Really feeling the old with this one, but i don’t really care since it’s one of the few – as far as i know, the only – monster movies about a killer manta ray. And thankfully it’s so old that it is in the public domain (in the United States at least) and can be found at the Internet Archive… at least in his edited version released in 1946, which was apparently more focused on South Seas drama and also supplemented the 20 minutes of material cut from the original with stock footage of native girls, half dressed ones, which was oddly a loophole for the Hays Code prohibition on nudity by considering them “etnographic scenes” of “native” life (the parenthesis doing a lot of lifting here).
The old art of technically correct nudity, the best kind of nudity.
Also, in a similar fashion to Universal’s treatment of their monster movies back in the 30s, there was a different Spanish language version shot back-to-back, called El Diablo De Mar, which also used some of the same actors and footage from the 1936 english speaking version, upon which we’re basing this review, and which can be found on Youtube at the time of writing.
The plot concerns a rescue team sent to pick up possible survivors of a shipcrash that happened years ago, finding a lone man that has settled on living with the natives, and after he refuses to leave with them.. they just kidnap his ass anyway, the fuckers, and he gets revenge by leading them to the lair of the titular “devil monster/sea fiend”, which they fuckin deserve because the heroes are such horrible people, and a real prime cut of “only in the 30s”. Thankfully so.
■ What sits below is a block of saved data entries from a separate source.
Simulation summary

Crystal & Space group & Theory & Result \\
\hline
TlPuO5C & No. 194 & DFT-r2SCAN & modulus of the Pu atomic spin moment with SO coupling 2.34 μB \\
SrAg2NpBr8 & P-1 & r2SCAN+rVV10 & modulus of the Np atomic spin moment with SO coupling 2.83 μB; net spin magnetic moment including spin–orbit interaction 2.88 μB per formula unit \\
HgGd2C2 & No. 15 & DFT-r2SCAN & modulus of the Gd atomic spin moment with SO coupling 6.90 μB \\
Pu3PdK4O12 & No. 229 & r2SCAN+U & modulus of the Pd atomic spin moment with SO coupling 1.05 μB; modulus of the Pu atomic spin moment with SO coupling 2.02 μB; net spin magnetic moment including spin–orbit interaction 7.66 μB per formula unit \\
UCsBS4 & No. 11 & DFT-r2SCAN & modulus of the U atomic spin moment with SO coupling 1.82 μB; net spin magnetic moment including spin–orbit interaction 1.91 μB per formula unit \\
PuU2Li3S6 & No. 12 & DFT-r2SCAN & modulus of the U atomic spin moment with SO coupling 2.29 μB; modulus of the Pu atomic spin moment with SO coupling 4.71 μB; net spin magnetic moment including spin–orbit interaction 10.63 μB per formula unit \\
TiPuAgS4 & No. 74 & DFT-r2SCAN & modulus of the Pu atomic spin moment with SO coupling 4.28 μB; modulus of the Ti atomic spin moment with SO coupling 0.32 μB; net spin magnetic moment including spin–orbit interaction 4.84 μB per formula unit \\
K2UPuS6 & P21/c & r2SCAN+rVV10 & modulus of the Pu atomic spin moment with SO coupling 3.73 μB; net spin magnetic moment including spin–orbit interaction 3.82 μB per formula unit \\
CrPt2Sn4 & R-3m & DFT-r2SCAN & modulus of the Cr atomic spin moment with SO coupling 3.56 μB; net spin magnetic moment including spin–orbit interaction 3.66 μB per formula unit \\
PbCoPtO6 & P-31c & r2SCAN+U & modulus of the Pt atomic spin moment with SO coupling 0.17 μB; net spin magnetic moment including spin–orbit interaction 0.74 μB per formula unit \\
Cs4U3NpS12 & Im-3m & r2SCAN+rVV10 & modulus of the Np atomic spin moment with SO coupling 2.73 μB; net spin magnetic moment including spin–orbit interaction 1.00 μB per formula unit \\
Pt4Rh3Cr2 & No. 12 & DFT-r2SCAN & modulus of the Cr atomic spin moment with SO coupling 2.90 μB \\
Ni12FeSb3 & No. 123 & DFT-r2SCAN & modulus of the Fe atomic spin moment with SO coupling 3.25 μB; net spin magnetic moment including spin–orbit interaction 6.41 μB per formula unit \\
Pt4RhCr & No. 70 & DFT-r2SCAN & modulus of the Cr atomic spin moment with SO coupling 3.03 μB \\
Fe3WSc2 & No. 194 & DFT-r2SCAN & modulus of the Fe atomic spin moment with SO coupling 2.27 μB \\
Co2Fe3SnP6O24 & No. 1 & r2SCAN+U & modulus of the Fe atomic spin moment with SO coupling 3.98 μB; net spin magnetic moment including spin–orbit interaction 2.00 μB per formula unit \\
Pt3RuNi2 & No. 65 & DFT-r2SCAN & modulus of the Ru atomic spin moment with SO coupling 0.69 μB; modulus of the Pt atomic spin moment with SO coupling 0.23 μB; net spin magnetic moment including spin–orbit interaction 2.94 μB per formula unit \\
In2Pt9W & No. 123 & DFT-r2SCAN & modulus of the W atomic spin moment with SO coupling 0.25 μB \\
Ta2CrCa2O8 & No. 2 & r2SCAN+U & modulus of the Cr atomic spin moment with SO coupling 3.04 μB \\
PuLiF4 & No. 88 & r2SCAN+U & modulus of the Pu atomic spin moment with SO coupling 4.30 μB \\
V4SbS8 & F-43m & DFT-r2SCAN & modulus of the V atomic spin moment with SO coupling 1.67 μB; net spin magnetic moment including spin–orbit interaction 7.24 μB per formula unit \\
Li3Pb2USe6 & C2/m & r2SCAN+rVV10 & modulus of the U atomic spin moment with SO coupling 1.23 μB \\
PbVP2O8 & No. 12 & r2SCAN+U & modulus of the V atomic spin moment with SO coupling 0.80 μB \\
Am4Al6O12Te & No. 217 & DFT-r2SCAN & modulus of the Am atomic spin moment with SO coupling 5.99 μB; net spin magnetic moment including spin–orbit interaction 27.38 μB per formula unit \\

Obviously there’s a comic relief fat guy with mismatched nickname (here “Tiny”), wouldn’t be it swell if it wasn’t, alongside horribly aged stereotypes, and of course “natives” with improbable accents (the tribe chief has a Romanian accent, for whatever reason) played by actors that sure as shit were native to Burbank, at best.
But there’s also an explicable segment about an octopus attacking and being attacked by fish, including a moray eel, all framed as a “water show” interlude the islanders wanted to show the american guys, instead of what it is: padding the runtime with animal stock footage.
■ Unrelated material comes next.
DFT results

compound & symmetry & method & bulk elastic modulus [GPa] \\
\hline
HgHfF$_6$ & R$\bar{3}$, rhombohedral & r2SCAN meta-GGA & 11 \\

Actually, worse, since its staged animal cruelty AND desperate padding. What a combo.
Ok, let’s confess, this is a some fossil shit, i mean, there are some classics old movies, and this one ain’t one of them, though there is a limit to my lamentations, since it’s a 30s monster movie from a minor studio, you can only expect so much, and it’s no real surprise that for the most part it’s this adventure with romance set in the “tribal jungles” (meaning there’s also tribal-liturgical dancing of the maidens, obvious) that just happens to have a monster more than being about the titular creature.

And the choice of killer animal in itself really show the age of the film, only in the 30s a manta ray could pass as a menacing animal… i think, there was enough ignorance to actually believe this creature was any harm to humans. So fuckin stupid, as is the scene where the creature… attacks, i guess, the movie has never been restored to any good quality, but either way it’s a joke. A bad one.
I’m not too angry at this one as even as a waste of time it’s barely over 1 hour long, but still, even for the time this one it’s pretty bad, boring, it uses WAY too much stock footage and sometimes it’s hard to tell if they actually filmed scenes for the movie or reused footage of fishermen working, so cheap Devil Monster/The Sea Fiend is, and expecially thanks to the many random acts of animal cruelty (and the “Sea Fiend” itself isn’t spared of any of that) i really don’t recommend going out of your way to fish out this coprolite necklace of a film about Mantyne abuse.
Some movies are just better forgotten, after all. Especially when you’d wish some of its many despicable characters (especially the “heroes”) got what they deserve, but nobody does. Puah.